## The problem
Decide whether each statement agrees with the forum thread on GPU overhead, which comes before the material. Reply yes or no for each, and quote the words of the thread that settle it.
(a) The 0.5B model was the first one executed in the loop.
(b) The roughly 8 seconds of overhead is part of steady-state decode time.
(c) The proposed fix is to load a dummy model first.

## Document text
--------------------------------
GPU Overhead in

The test actually shows the smallest model has the worst throughput

Throughput comparison:

   qwen-0.5b (0.5B):   10.6 tok/s | 100 tokens in 9.45s
✓ Unloaded Qwen/Qwen2.5-0.5B-Instruct
Loading Qwen/Qwen2.5-1.5B-Instruct...
✓ Loaded Qwen/Qwen2.5-1.5B-Instruct
   qwen-1.5b (1.5B):   66.5 tok/s | 100 tokens in 1.50s
✓ Unloaded Qwen/Qwen2.5-1.5B-Instruct
Loading Qwen/Qwen2.5-3B-Instruct...
✓ Loaded Qwen/Qwen2.5-3B-Instruct
     qwen-3b (  3B):   53.4 tok/s | 100 tokens in 1.87s
✓ Unloaded Qwen/Qwen2.5-3B-Instruct
Loading Qwen/Qwen2.5-7B-Instruct...
✓ Loaded Qwen/Qwen2.5-7B-Instruct
     qwen-7b (  7B):   67.7 tok/s | 100 tokens in 1.48s
✓ Unloaded Qwen/Qwen2.5-7B-Instruct
Loading Qwen/Qwen2.5-0.5B-Instruct...
✓ Loaded Qwen/Qwen2.5-0.5B-Instruct

That’s the opposite of what should happen. It’s the first model executed in the loop, so it absorbed all the cold-start costs — CUDA context init, lazy kernel compilation, cuBLAS/cuDNN autotuning, allocator warmup, HF from_pretrained finalization. Notice the timing: 9.45s for 100 tokens vs ~1.5s for the others. That’s ~8s of one-time overhead, not steady-state decode time.

Hi Lijie_Tu,

Nice catch. To resolve this, a dummy model should be loaded first so that the initialization has no effect on the steady-state decode time. I’ll pass this on.

Thanks!
--------------------------------
## Supplied data
6.21, -6.905], [-7.555, 6.212, -6.902], [0.003, 2.649, -6.899], [-2.514, 2.656, -6.9], [-1.258, 1.801, -6.902], [-3.773, 1.801, -6.902], [-2.517, 6.211, -6.898], [-1.259, 5.361, -6.892], [-6.294, 4.448, -5.672], [-5.034, 3.565, -5.67], [-6.292, 0.886, -5.671], [-0.001, 0.003, -5.671], [-5.033, 0.0, -5.672], [0.001, 3.564, -5.669], [-3.774, 4.45, -5.666], [-1.259, 0.89, -5.671], [-2.515, 3.565, -5.669], [-3.774, 0.886, -5.673], [-2.516, 0.003, -5.668], [-1.256, 4.449, -5.666], [-6.293, 5.34, -4.408], [-6.295, 1.779, -4.406], [-5.034, 6.232, -4.404], [-5.035, 2.671, -4.407], [-1.257, 1.781, -4.405], [0.0, 6.231, -4.406], [0.001, 2.673, -4.406], [-3.777, 1.777, -4.407], [-3.776, 5.341, -4.404], [-1.261, 5.342, -4.404], [-2.52, 2.671, -4.406], [-2.52, 6.232, -4.406], [0.0, 0.0, -3.147], [-1.259, 4.451, -3.147], [0.0, 3.561, -3.147], [-1.259, 0.89, -3.147], [-5.036, 0.0, -3.147], [-6.294, 4.451, -3.147], [-5.036, 3.561, -3.147], [-6.294, 0.89, -3.147], [-2.518, 0.0, -3.147], [-3.777, 4.451, -3.147], [-2.518, 3.561, -3.147], [-3.777, 0.89, -3.147], [-6.294, 1.78, -1.888], [0.0, 6.231, -1.888], [-6.294, 5.341, -1.888], [0.0, 2.67, -1.888], [-3.777, 1.78, -1.888], [-5.036, 6.231, -1.888], [-3.777, 5.341, -1.888], [-5.036, 2.67, -1.888], [-1.259, 1.78, -1.888], [-2.518, 6.231, -1.888], [-1.259, 5.341, -1.888], [-2.518, 2.67, -1.888], [-5.036, 3.561, -0.629], [-6.294, 0.89, -0.629], [-5.036, 0.0, -0.629], [-6.294, 4.451, -0.629], [-2.518, 3.561, -0.629], [-3.777, 0.89, -0.629], [-2.518, 0.0, -0.629], [-3.777, 4.451, -0.629], [0.0, 3.561, -0.629], [-1.259, 0.89, -0.629], [0.0, 0.0, -0.629], [-1.259, 4.451, -0.629], [-3.777, 5.341, 0.629], [-5.036, 2.67, 0.629], [-3.777, 1.78, 0.629], [-5.036, 6.231, 0.629], [-1.259, 5.341, 0.629], [-2.518, 2.67, 0.629], [-1.259, 1.78, 0.629], [-2.518, 6.231, 0.629], [-6.294, 5.341, 0.629], [-7.553, 2.67, 0.629], [-6.294, 1.78, 0.629], [-7.553, 6.231, 0.629], [-2.518, 0.0, 1.888], [-3.777, 4.451, 1.888], [-2.518, 3.561, 1.888], [-3.777, 0.89, 1.888], [0.0, 0.0, 1.888], [-1.259, 4.451, 1.888], [0.0, 3.561, 1.888], [-1.259, 0.89, 1.888], [-5.036, 0.0, 1.888], [-6.294, 4.451, 1.888], [-5.036, 3.561, 1.888], [-6.294, 0.89, 1.888], [-1.259, 1.78, 3.147], [-2.518, 6.231, 3.147], [-1.259, 5.341, 3.147], [-2.518, 2.67, 3.147], [-6.294, 1.78, 3.147], [-7.553, 6.231, 3.147], [-6.294, 5.341, 3.147], [-7.553, 2.67, 3.147], [-3.777, 1.78, 3.147], [-5.036, 6.231, 3.147], [-3.777, 5.341, 3.147], [-5.036, 2.67, 3.147], [-7.552, 0.0, 4.406], [-5.034, -0.001, 4.407], [-6.292, 0.89, 4.405], [-2.517, -0.001, 4.406], [-3.775, 0.89, 4.404], [-3.774, 4.449, 4.403], [-1.258, 0.889, 4.407], [-1.257, 4.451, 4.408], [-6.292, 4.45, 4.406], [-2.515, 3.56, 4.405], [-7.551, 3.56, 4.408], [-5.034, 3.56, 4.405], [-5.032, 6.23, 5.664], [-7.549, 6.23, 5.663], [-6.291, 1.78, 5.663], [-2.514, 2.669, 5.662], [-3.775, 1.779, 5.664], [-2.514, 6.229, 5.663], [-6.292, 5.34, 5.664], [-3.774, 5.338, 5.662], [-1.254, 5.342, 5.664], [-1.254, 1.782, 5.664], [-5.033, 2.672, 5.662], [-7.549, 2.671, 5.667], [-5.031, 0.003, 6.926], [-1.254, 4.448, 6.923], [-2.513, 3.564, 6.924], [-6.29, 0.884, 6.924], [-3.771, 0.884, 6.926], [-6.292, 4.446, 6.927], [-5.032, 3.565, 6.925], [-2.512, 7.123, 6.928], [-7.55, 3.565, 6.926], [-1.255, 0.886, 6.926], [-3.771, 4.446, 6.925], [-7.549, 0.004, 6.925], [-5.031, 2.649, 8.148], [-6.287, 5.36, 8.156], [-2.514, 6.209, 8.158], [-3.773, 1.796, 8.157], [-5.031, 6.214, 8.156], [-2.515, 2.652, 8.155], [-7.548, 6.21, 8.156], [-6.288, 1.796, 8.152], [-3.775, 5.358, 8.155], [-1.253, 1.802, 8.155], [-1.255, 5.357, 8.155], [-7.545, 2.653, 8.156], [-5.035, 3.244, 9.067], [-2.518, 6.806, 9.074], [-6.275, 4.754, 9.071], [-2.521, 3.243, 9.072], [-5.025, 6.805, 9.079], [-7.546, 6.811, 9.071], [-1.257, 1.207, 9.072], [-3.78, 1.207, 9.077], [-6.28, 1.207, 9.073], [-3.773, 4.759, 9.07], [-1.251, 4.769, 9.074], [-7.55, 3.244, 9.074], [-5.048, 3.149, 11.665], [-6.132, 5.647, 11.961], [-3.4, 5.395, 12.483], [-7.416, 1.704, 12.551], [-4.79, 0.722, 12.727], [-0.981, 4.166, 12.682], [-3.356, 3.024, 13.738], [-2.303, 0.462, 13.802], [-7.474, 6.355, 13.969], [-6.19, 3.821, 13.992], [-0.916, 2.59, 14.965], [-4.825, 6.001, 14.886], [-6.031, 1.362, 15.037], [-2.135, 5.142, 15.099], [-3.523, 1.215, 16.116], [-7.166, 4.894, 16.29], [-0.834, 0.24, 16.403], [-4.633, 3.698, 16.365], [-5.746, -0.043, 17.372], [-2.033, 3.431, 17.378], [-3.311, 5.916, 17.425], [-6.938, 2.454, 17.417], [-0.859, 5.637, 18.666], [-4.487, 2.175, 18.659], [-5.764, 4.662, 18.706], [-2.051, 1.015, 18.712], [-3.165, 4.392, 19.719], [-6.965, 0.729, 19.681], [-0.632, 3.198, 19.793], [-4.274, 6.876, 19.969], [-5.664, 2.949, 20.984], [-1.766, 6.73, 21.045], [-2.973, 2.09, 21.198], [-6.884, 5.501, 21.117]]}}], "notes_on_the_results": {"notes": ["at hole barriers under 0.59 eV the Fermi level is inside r²SCAN's own valence band, whose holes may hold the barrier up", "the search could add or remove atoms at the chemical potentials given, as if from a reservoir, and the interface energy includes what that gained; had the two crystals been their only source, with pure elements left over, the same cells would give 1.30 J/m², or less if those elements reacted in turn"]}, "run_times": ["structure search with the learned potential PET-MAD (224 atoms): 1,088 s on 16 vCPUs (Intel Xeon).", "r²SCAN relaxation in our DFT code (224 atoms): 310 s on 16 vCPUs (AMD EPYC).", "r²SCAN single point in our DFT code (224 atoms): 963 s on 16 vCPUs (Intel Xeon)."]}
--------------------------------
## Exercise result
(a) Yes: "It’s the first model executed in the loop"
(b) No: "That’s ~8s of one-time overhead, not steady-state decode time."
(c) Yes: "a dummy model should be loaded first"